What digital can do, he says, is offer much more range and variability than film. You can achieve many looks and that's attractive to him. What it does impose on a filmmaker, however, is the need to pre-visualize. “Photochemical is limited,” he says. “You've got the ASA of the stock. You can put more or less light through because of your f-stop, shutter speed, and then you've got the variable of the lighting. But the stock is static. In digital it's not static and we have much more variety. So rules of thumb don't work. For me, I want to research and develop what the look is that I want and then pre-vis the look and then go get that look. I want to get it in the camera.

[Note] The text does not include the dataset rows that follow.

Relaxed structures: P63mc ZnO(11-20) on P-4m2 AlGaAs2(112) [zincblende (110)]

3 cells of ZnO(11-20) on 2 of AlGaAs2(112), with [1-100] along [1-10]; the film is strained by +2.6% and +0.9% in the plane and −1.8% along its normal. The learned potential PET-MAD placed the film on the substrate, for up to three pairs of terminations. DFT then relaxed up to 6 Å on each side of the interface, with the rest of the substrate held and the rest of the film rigid, and the same atoms of each slab alone.

The strained slab of P63mc ZnO(11-20) alone (84 O and 84 Zn atoms), relaxed in r2SCAN+rVV10:
168
Lattice="5.6511 0 0 0 16.0131 0 0 0 33.6" pbc="T T F"
O 0.571 2.542 6.518
O 2.47 5.211 6.518
O 0.572 7.88 6.519
O 2.468 10.548 6.519
O 0.57 13.217 6.517
O 2.47 15.887 6.518
Zn 0.818 0.717 6.762
Zn 2.224 3.385 6.76
Zn 0.818 6.054 6.762
Zn 2.224 8.723 6.76
Zn 0.817 11.392 6.762
Zn 2.224 14.061 6.761
Zn 3.455 0.576 8.03
Zn 5.236 3.244 8.031
Zn 3.454 5.914 8.03
Zn 5.236 8.582 8.032
Zn 3.454 11.252 8.03
Zn 5.237 13.92 8.031
O 3.397 2.56 8.082
O 5.295 5.229 8.082
O 3.397 7.898 8.082
O 5.295 10.567 8.083
O 3.398 13.236 8.082
O 5.295 15.905 8.082
Zn 0.603 0.581 9.694
O 0.581 2.57 9.656
Zn 2.438 3.249 9.694
O 2.459 5.238 9.656
Zn 0.603 5.918 9.694
O 0.581 7.907 9.657
Zn 2.438 8.587 9.694
O 2.459 10.577 9.656
Zn 0.602 11.256 9.694
O 0.581 13.245 9.657
Zn 2.438 13.925 9.694
O 2.459 15.914 9.656
Zn 3.414 0.572 11.242
Zn 5.276 3.24 11.243
Zn 3.414 5.909 11.242
Zn 5.276 8.578 11.243
Zn 3.414 11.247 11.242
Zn 5.276 13.915 11.243
O 3.422 2.561 11.253
O 5.269 5.23 11.251
O 3.421 7.899 11.253
O 5.269 10.568 11.252
O 3.421 13.237 11.253
O 5.27 15.905 11.252
Zn 0.586 0.574 12.828
O 0.594 2.566 12.829
Zn 2.45 3.242 12.829
O 2.447 5.233 12.827
Zn 0.586 5.911 12.828
O 0.594 7.903 12.829
Zn 2.45 8.58 12.829
O 2.447 10.571 12.827
Zn 0.586 11.249 12.828
O 0.594 13.241 12.829
Zn 2.45 13.917 12.829
O 2.447 15.908 12.827
Zn 3.412 0.574 14.415
O 3.419 2.566 14.417
Zn 5.276 3.242 14.417
O 5.272 5.233 14.415
Zn 3.412 5.911 14.415
O 3.419 7.903 14.417
Zn 5.276 8.58 14.417
O 5.272 10.571 14.415
Zn 3.412 11.249 14.415
O 3.419 13.241 14.417
Zn 5.276 13.917 14.417
O 5.272 15.908 14.415
Zn 0.586 0.574 16.003
O 0.594 2.566 16.005
Zn 2.45 3.242 16.004
O 2.447 5.233 16.002
Zn 0.586 5.911 16.003
O 0.594 7.903 16.005
Zn 2.45 8.58 16.004
O 2.447 10.571 16.002
Zn 0.586 11.249 16.003
O 0.594 13.241 16.005
Zn 2.45 13.917 16.004
O 2.447 15.908 16.002
Zn 3.412 0.574 17.591
O 3.419 2.566 17.592
Zn 5.276 3.242 17.592
O 5.272 5.233 17.59
Zn 3.412 5.911 17.591
O 3.419 7.903 17.592
Zn 5.276 8.58 17.592
O 5.272 10.571 17.59
Zn 3.412 11.249 17.591
O 3.419 13.241 17.592
Zn 5.276 13.917 17.592
O 5.272 15.908 17.59
Zn 0.586 0.574 19.178
O 0.594 2.566 19.18
Zn 2.45 3.242 19.18
O 2.447 5.233 19.178
Zn 0.586 5.911 19.178
O 0.594 7.903 19.18
Zn 2.45 8.58 19.18
O 2.447 10.571 19.178
Zn 0.586 11.249 19.178
O 0.594 13.241 19.18
Zn 2.45 13.917 19.18
O 2.447 15.908 19.178
Zn 3.412 0.574 20.766
O 3.419 2.566 20.767
Zn 5.276 3.242 20.767
O 5.272 5.233 20.765
Zn 3.412 5.911 20.766
O 3.419 7.903 20.767
Zn 5.276 8.58 20.767
O 5.272 10.571 20.765
Zn 3.412 11.249 20.766
O 3.419 13.241 20.767
Zn 5.276 13.917 20.767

I don't like the idea of shooting some neutral look and then doing it in post.”
It's perfectly in keeping with an artist who so obsessively delights in the details of the worlds he crafts on the screen. It makes sense that he would do so in the technology that drives them into being as well. But interestingly enough, it's not like he has no plans of looking back. “If I had something that would really benefit from being shot with film, I would do it,” he says. “And in certain situations, it's logistically a lot simpler. You throw a mag on and boom. I'm not precious about it. I'm not an advocate for one technology or another. But I do get irritated with, and I've always been irritated with, the labs. They're lazy. 'Public Enemies' was gorgeous. But the prints people saw were sloppy. They were photochemical release prints made to what the labs considered their standards, which are really low. People who saw the film digitally saw the film we made. Today, if I had made the film, everyone would have seen it digitally. So all the criticism of that one, it wasn't that it was shot digitally. It's that it was on photo chemical prints.”
And speaking of “Ali,” which was shot by this year's toast of the medium, Emmanuel Lubezki, I selfishly make it clear that I would love to see the two of them work together again. It's certainly possible. “Chivo is great,” he says. “I'd love to work with him again. The stuff that he and my pal Alejandro [González Iñárritu] did on 'Birdman' is so fucking good. I went nuts. We were talking about it before he shot it. He had some anxieties about it, just out socially. I was just so happy for him. It was a really great accomplishment. He's a real artist. But a DP is like casting an actor. 'Is this guy right for that movie?' It depends on if the right movie comes around.”
“Blackhat” is now playing in theaters.